• _WHAT THE EXERCISE ASKS_:
Return each line of the records holding the string "distances".

• • • •

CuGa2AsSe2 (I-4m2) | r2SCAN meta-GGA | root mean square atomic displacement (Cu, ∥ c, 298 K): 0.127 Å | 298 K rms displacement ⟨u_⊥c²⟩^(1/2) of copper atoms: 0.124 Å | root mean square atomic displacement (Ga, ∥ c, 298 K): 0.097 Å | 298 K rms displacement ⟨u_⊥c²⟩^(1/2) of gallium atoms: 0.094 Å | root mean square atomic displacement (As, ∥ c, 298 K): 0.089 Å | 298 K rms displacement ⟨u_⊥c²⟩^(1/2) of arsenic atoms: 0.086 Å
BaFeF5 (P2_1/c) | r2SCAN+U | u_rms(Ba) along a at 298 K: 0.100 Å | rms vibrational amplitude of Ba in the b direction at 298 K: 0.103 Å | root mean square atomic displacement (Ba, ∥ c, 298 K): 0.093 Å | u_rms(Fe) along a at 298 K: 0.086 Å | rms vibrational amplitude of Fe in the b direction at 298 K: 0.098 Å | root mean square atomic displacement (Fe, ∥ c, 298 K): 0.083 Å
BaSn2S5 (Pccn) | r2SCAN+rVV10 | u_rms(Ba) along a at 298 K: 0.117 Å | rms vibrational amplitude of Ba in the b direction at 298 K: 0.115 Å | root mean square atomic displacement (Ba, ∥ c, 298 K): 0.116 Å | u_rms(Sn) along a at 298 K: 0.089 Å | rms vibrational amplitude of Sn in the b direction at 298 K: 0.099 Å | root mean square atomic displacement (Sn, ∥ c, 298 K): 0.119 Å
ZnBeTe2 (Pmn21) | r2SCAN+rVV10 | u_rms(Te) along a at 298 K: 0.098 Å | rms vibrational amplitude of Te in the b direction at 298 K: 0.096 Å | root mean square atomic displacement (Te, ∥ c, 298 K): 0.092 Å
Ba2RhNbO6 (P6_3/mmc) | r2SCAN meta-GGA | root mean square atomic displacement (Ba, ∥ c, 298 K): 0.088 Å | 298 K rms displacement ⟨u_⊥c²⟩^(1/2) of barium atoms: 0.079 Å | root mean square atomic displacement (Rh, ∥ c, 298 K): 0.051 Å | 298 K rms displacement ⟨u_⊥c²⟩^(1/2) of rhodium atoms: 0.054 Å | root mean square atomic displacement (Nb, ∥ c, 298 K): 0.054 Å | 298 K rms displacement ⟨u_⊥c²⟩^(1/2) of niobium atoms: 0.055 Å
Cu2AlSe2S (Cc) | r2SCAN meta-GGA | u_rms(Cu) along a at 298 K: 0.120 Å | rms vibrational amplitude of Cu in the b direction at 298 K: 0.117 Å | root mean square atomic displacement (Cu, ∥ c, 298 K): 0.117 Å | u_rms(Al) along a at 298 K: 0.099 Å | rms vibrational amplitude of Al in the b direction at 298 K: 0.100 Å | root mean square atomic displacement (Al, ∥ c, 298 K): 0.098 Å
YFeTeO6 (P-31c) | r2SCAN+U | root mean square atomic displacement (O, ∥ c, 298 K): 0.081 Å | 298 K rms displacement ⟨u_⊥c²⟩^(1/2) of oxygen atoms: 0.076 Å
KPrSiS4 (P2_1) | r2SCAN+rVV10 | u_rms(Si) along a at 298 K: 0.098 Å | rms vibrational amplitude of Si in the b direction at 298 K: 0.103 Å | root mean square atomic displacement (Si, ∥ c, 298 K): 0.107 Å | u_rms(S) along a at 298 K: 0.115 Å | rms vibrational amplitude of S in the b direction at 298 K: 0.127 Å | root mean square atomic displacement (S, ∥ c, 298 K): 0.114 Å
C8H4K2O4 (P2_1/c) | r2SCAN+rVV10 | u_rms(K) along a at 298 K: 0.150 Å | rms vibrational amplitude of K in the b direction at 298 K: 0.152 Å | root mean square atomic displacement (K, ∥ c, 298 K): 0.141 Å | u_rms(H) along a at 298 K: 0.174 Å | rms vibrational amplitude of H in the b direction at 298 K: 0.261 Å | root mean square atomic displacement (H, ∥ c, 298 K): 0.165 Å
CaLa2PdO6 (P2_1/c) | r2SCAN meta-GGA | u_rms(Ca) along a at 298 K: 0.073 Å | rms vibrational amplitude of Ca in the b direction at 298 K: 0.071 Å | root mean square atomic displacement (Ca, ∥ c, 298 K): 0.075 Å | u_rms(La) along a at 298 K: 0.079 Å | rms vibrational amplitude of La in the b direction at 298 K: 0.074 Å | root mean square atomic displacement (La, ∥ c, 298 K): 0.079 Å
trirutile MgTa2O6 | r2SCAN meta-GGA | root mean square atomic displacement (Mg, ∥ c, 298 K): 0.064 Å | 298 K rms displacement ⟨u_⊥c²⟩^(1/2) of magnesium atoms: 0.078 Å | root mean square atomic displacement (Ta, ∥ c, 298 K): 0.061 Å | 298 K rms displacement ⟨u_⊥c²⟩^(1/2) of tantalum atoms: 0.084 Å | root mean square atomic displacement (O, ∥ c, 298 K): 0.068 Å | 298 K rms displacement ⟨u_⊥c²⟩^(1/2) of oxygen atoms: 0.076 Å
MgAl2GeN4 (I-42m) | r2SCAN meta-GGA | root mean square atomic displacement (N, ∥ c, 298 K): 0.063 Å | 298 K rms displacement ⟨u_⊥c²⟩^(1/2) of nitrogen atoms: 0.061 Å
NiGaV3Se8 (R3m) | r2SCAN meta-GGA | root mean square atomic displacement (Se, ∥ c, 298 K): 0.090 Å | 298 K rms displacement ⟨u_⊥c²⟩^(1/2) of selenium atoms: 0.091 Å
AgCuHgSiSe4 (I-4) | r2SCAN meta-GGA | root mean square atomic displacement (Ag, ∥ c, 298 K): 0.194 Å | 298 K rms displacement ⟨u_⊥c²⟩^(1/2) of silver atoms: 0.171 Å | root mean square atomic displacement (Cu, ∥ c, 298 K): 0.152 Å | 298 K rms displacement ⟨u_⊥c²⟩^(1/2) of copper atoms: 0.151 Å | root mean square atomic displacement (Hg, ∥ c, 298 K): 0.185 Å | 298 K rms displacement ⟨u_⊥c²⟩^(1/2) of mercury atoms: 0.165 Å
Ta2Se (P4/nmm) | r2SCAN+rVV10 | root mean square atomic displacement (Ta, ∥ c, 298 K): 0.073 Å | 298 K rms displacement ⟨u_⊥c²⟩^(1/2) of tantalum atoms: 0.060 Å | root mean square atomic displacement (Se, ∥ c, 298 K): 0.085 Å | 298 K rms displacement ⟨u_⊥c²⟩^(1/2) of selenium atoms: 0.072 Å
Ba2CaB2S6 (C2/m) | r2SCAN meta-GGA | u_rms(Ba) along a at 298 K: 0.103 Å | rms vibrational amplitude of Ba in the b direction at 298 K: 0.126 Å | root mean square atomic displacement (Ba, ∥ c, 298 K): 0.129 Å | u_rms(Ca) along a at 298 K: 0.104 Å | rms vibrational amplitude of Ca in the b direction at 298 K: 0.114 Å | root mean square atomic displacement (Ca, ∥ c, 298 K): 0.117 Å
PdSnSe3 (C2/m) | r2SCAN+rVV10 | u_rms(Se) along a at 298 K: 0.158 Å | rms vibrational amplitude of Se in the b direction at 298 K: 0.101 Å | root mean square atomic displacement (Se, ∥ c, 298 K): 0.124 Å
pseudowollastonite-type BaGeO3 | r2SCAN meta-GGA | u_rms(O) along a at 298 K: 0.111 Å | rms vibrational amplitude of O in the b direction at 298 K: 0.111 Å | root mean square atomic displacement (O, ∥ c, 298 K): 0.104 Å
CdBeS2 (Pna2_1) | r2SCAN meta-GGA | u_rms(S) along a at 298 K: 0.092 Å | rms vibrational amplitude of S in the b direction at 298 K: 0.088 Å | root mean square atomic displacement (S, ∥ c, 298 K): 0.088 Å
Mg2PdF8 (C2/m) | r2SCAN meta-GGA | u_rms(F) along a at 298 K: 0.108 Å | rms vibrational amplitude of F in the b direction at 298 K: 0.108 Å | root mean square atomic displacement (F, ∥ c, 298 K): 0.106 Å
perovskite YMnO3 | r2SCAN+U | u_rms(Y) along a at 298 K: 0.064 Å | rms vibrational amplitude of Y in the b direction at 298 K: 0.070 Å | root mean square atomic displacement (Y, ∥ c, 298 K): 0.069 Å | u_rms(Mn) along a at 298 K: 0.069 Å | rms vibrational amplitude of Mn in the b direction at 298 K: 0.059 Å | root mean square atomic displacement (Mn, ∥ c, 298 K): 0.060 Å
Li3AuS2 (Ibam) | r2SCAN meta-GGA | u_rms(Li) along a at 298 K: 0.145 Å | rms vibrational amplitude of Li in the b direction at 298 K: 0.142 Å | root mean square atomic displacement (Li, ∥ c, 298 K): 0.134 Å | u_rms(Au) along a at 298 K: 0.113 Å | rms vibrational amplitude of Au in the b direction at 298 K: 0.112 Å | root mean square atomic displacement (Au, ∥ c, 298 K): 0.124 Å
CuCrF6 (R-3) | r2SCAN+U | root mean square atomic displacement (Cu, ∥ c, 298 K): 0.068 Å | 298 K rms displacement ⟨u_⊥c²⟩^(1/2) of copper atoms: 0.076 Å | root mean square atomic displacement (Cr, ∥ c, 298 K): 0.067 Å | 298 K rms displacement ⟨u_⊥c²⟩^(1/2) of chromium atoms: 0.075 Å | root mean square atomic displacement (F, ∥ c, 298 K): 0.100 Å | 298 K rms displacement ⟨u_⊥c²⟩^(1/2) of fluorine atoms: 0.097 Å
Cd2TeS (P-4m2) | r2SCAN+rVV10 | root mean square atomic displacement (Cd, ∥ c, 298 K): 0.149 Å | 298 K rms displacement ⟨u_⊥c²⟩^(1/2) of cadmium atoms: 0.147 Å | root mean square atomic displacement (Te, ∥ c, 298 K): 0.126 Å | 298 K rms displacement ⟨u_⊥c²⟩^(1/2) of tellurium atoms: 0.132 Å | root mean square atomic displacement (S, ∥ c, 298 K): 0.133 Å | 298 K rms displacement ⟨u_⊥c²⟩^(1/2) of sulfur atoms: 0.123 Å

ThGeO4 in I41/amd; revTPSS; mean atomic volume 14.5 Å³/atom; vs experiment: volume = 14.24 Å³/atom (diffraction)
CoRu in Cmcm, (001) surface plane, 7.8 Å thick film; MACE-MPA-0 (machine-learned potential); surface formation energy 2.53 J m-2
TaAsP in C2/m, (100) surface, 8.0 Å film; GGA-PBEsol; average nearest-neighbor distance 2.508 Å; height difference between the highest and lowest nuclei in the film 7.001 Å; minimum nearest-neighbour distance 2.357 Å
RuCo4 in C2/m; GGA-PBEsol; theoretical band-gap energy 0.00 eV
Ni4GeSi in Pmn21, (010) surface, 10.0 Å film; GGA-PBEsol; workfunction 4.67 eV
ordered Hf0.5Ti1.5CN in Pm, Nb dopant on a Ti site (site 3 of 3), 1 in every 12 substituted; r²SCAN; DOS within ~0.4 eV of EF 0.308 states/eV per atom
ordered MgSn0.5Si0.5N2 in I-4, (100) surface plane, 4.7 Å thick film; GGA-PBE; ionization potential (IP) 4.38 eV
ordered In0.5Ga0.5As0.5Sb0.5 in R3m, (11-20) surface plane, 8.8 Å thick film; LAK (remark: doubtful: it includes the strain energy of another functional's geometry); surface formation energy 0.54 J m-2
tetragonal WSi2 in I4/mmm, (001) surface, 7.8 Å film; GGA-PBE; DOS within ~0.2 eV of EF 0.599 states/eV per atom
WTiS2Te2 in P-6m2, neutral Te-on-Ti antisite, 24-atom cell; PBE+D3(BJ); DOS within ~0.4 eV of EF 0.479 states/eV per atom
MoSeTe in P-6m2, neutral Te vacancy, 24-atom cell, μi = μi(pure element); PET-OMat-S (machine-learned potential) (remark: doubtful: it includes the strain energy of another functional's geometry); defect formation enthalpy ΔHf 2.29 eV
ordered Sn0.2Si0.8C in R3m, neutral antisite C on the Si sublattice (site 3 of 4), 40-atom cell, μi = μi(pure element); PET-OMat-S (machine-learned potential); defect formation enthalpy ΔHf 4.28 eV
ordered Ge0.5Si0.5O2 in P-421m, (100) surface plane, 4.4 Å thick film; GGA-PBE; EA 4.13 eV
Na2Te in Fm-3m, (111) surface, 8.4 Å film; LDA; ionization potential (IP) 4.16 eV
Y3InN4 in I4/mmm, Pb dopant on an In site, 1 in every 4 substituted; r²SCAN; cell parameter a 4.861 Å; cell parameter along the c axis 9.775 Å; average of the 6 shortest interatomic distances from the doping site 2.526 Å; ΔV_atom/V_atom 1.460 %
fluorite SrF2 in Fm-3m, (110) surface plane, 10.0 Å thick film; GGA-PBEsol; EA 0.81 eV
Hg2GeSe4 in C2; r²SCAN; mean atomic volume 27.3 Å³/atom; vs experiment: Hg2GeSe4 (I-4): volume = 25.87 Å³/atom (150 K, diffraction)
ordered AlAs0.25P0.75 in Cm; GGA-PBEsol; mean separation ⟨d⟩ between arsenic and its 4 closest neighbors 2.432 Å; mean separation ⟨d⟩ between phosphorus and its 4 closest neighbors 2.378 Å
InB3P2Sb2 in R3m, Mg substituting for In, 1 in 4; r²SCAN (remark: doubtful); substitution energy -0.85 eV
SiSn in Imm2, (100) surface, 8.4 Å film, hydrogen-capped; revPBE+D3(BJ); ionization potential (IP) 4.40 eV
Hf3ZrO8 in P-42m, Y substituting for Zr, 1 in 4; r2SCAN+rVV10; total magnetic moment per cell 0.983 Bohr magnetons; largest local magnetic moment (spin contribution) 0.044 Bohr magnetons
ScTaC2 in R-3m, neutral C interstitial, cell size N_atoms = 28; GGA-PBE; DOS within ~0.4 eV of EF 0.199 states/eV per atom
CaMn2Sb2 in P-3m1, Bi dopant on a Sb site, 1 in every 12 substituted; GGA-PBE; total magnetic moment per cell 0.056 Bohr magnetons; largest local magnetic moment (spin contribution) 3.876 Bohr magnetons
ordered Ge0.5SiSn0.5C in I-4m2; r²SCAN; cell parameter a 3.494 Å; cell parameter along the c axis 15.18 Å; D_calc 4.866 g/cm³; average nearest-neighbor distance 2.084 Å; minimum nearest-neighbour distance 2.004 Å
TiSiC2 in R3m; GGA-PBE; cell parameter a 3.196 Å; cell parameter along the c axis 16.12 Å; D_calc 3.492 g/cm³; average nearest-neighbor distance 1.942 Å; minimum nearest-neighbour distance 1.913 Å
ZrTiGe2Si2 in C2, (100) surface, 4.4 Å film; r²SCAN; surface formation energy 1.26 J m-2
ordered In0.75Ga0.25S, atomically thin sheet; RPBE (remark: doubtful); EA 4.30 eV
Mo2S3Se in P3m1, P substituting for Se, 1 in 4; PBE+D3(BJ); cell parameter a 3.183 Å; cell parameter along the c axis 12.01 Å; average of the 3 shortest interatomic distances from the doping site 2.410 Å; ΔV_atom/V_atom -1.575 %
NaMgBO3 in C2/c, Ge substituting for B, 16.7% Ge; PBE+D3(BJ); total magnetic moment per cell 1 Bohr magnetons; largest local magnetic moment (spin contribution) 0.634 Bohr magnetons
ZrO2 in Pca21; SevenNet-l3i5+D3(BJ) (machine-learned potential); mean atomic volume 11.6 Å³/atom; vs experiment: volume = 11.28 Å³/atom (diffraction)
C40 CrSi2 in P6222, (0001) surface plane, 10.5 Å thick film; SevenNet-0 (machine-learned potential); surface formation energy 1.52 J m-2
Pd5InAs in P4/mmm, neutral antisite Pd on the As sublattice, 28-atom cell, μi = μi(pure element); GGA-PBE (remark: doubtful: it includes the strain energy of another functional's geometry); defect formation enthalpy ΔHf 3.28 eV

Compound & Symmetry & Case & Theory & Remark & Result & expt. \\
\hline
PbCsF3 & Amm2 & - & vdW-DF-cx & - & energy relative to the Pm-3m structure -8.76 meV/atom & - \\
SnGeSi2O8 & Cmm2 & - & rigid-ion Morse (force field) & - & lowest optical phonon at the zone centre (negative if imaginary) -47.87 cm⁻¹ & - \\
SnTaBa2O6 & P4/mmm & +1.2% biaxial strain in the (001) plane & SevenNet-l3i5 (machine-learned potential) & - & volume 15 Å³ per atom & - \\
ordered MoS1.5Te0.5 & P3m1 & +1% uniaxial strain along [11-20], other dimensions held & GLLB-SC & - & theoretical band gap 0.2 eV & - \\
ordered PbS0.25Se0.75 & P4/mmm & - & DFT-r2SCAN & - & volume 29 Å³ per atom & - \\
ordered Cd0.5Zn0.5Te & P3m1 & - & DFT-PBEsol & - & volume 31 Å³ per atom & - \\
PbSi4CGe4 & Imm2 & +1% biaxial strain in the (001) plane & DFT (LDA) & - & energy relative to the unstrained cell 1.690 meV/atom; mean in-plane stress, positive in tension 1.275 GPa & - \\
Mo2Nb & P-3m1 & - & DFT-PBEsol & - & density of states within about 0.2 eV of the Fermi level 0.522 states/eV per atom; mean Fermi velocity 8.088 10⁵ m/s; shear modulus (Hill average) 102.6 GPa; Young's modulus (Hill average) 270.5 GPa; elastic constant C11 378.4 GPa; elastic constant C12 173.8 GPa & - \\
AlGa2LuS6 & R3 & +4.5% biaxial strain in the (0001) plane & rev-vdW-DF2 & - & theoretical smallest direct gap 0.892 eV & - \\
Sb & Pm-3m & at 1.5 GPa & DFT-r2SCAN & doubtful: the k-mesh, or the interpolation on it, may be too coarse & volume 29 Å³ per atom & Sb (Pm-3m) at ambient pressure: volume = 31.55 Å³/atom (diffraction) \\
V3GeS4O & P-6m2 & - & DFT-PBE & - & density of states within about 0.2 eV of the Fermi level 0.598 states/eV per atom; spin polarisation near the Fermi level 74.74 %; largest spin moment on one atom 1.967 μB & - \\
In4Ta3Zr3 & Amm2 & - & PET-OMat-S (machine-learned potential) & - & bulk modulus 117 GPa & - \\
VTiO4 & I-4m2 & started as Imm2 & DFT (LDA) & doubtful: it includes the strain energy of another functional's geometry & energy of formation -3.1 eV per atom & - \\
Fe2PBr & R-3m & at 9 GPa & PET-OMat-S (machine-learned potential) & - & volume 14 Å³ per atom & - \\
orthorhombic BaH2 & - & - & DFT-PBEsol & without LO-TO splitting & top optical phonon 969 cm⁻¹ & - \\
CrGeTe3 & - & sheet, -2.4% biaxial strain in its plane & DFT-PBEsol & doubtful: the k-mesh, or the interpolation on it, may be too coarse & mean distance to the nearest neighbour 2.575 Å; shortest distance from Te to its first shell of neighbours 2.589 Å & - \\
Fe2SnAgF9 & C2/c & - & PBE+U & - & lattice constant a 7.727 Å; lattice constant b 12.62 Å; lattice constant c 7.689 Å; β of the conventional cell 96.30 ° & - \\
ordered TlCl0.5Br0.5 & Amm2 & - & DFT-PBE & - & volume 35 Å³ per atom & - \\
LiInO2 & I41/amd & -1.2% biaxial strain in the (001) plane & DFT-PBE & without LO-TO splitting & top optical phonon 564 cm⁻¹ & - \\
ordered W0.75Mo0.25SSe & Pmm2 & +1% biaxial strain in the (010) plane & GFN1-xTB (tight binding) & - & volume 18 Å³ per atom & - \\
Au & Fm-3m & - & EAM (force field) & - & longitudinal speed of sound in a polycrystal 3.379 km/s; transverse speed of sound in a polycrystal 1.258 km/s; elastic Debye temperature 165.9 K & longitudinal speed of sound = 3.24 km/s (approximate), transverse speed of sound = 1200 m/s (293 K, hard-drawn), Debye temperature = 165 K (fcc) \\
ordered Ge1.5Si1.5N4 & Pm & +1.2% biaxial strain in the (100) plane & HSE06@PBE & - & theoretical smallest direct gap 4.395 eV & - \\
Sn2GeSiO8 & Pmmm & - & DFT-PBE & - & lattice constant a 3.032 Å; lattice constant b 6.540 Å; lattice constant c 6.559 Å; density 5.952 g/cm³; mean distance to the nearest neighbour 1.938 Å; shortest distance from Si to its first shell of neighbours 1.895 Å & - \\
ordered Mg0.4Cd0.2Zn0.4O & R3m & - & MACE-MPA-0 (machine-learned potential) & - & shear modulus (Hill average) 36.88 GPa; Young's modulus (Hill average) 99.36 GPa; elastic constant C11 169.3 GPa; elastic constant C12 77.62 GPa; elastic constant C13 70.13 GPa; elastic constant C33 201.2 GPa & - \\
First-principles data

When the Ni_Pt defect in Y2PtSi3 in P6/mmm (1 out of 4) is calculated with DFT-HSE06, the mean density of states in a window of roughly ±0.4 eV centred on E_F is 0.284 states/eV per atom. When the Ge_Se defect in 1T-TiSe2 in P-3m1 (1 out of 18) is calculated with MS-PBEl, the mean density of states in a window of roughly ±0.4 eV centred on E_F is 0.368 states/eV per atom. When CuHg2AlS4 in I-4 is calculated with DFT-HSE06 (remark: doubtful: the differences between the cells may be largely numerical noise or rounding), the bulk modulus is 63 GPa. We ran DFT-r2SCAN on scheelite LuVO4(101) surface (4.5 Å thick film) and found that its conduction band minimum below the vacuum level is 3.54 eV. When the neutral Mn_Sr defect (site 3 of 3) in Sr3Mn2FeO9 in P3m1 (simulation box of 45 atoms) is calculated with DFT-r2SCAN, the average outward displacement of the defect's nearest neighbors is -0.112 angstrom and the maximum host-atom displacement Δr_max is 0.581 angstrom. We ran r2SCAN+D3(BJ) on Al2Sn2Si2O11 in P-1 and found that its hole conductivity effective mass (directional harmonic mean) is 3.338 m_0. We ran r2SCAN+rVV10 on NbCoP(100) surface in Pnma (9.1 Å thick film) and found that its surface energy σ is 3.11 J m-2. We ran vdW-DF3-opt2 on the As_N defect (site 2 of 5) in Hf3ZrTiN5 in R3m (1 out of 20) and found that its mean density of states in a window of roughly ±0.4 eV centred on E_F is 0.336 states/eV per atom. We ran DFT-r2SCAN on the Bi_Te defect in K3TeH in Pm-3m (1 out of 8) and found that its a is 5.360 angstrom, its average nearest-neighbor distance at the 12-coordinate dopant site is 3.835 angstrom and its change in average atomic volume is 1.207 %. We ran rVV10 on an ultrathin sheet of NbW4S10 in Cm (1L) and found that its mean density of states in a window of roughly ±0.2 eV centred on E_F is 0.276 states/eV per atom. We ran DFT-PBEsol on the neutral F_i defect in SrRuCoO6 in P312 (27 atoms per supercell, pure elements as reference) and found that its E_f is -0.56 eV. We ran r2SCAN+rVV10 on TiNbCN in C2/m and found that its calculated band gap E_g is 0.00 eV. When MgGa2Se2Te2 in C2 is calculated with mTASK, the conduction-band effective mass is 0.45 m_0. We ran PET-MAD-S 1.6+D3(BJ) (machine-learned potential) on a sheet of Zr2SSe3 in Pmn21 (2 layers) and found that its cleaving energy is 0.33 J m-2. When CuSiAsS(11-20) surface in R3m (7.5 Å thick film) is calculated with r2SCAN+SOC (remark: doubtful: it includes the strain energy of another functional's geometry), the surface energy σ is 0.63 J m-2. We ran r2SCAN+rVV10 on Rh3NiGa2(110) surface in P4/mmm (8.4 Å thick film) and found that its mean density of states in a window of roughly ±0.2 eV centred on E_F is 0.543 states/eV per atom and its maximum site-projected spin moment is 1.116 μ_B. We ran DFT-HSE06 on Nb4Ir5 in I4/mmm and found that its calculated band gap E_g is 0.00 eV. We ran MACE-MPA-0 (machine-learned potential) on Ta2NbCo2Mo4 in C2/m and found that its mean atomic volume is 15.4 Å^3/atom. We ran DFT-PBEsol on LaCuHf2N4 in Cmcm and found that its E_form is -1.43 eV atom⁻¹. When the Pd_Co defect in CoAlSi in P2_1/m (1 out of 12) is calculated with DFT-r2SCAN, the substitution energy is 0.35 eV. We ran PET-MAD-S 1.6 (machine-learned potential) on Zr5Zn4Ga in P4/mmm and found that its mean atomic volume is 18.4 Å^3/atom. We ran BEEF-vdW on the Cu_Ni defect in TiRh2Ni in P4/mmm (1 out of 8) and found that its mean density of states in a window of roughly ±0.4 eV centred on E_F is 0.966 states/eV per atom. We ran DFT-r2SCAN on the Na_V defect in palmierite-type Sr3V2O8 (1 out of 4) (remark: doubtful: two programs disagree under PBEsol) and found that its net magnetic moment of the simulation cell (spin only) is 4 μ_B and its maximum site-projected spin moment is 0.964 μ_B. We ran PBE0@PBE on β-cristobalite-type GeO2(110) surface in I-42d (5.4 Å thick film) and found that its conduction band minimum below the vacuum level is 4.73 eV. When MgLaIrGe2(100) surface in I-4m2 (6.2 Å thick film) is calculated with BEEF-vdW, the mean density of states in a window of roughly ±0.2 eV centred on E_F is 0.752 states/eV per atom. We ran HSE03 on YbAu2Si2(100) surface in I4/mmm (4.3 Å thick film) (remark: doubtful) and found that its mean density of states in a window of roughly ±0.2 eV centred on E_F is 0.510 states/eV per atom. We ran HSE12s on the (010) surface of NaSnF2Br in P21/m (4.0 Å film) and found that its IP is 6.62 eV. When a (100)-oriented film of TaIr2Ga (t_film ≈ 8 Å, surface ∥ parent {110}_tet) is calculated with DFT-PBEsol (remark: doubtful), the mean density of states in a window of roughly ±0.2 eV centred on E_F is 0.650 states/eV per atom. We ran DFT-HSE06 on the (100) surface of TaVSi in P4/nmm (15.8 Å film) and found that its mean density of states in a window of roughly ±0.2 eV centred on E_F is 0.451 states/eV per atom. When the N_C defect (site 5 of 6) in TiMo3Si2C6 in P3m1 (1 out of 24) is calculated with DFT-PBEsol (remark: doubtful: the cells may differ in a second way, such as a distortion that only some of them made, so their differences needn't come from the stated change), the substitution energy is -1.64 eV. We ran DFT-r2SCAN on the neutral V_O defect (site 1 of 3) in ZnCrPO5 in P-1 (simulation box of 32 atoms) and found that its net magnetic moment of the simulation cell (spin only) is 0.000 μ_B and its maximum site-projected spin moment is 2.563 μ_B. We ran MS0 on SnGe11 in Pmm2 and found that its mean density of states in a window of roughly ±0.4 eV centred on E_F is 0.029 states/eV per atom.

• • • •

• _ANSWER TO THIS EXERCISE_:
Y3InN4 in I4/mmm, Pb dopant on an In site, 1 in every 4 substituted; r²SCAN; cell parameter a 4.861 Å; cell parameter along the c axis 9.775 Å; average of the 6 shortest interatomic distances from the doping site 2.526 Å; ΔV_atom/V_atom 1.460 %
Mo2S3Se in P3m1, P substituting for Se, 1 in 4; PBE+D3(BJ); cell parameter a 3.183 Å; cell parameter along the c axis 12.01 Å; average of the 3 shortest interatomic distances from the doping site 2.410 Å; ΔV_atom/V_atom -1.575 %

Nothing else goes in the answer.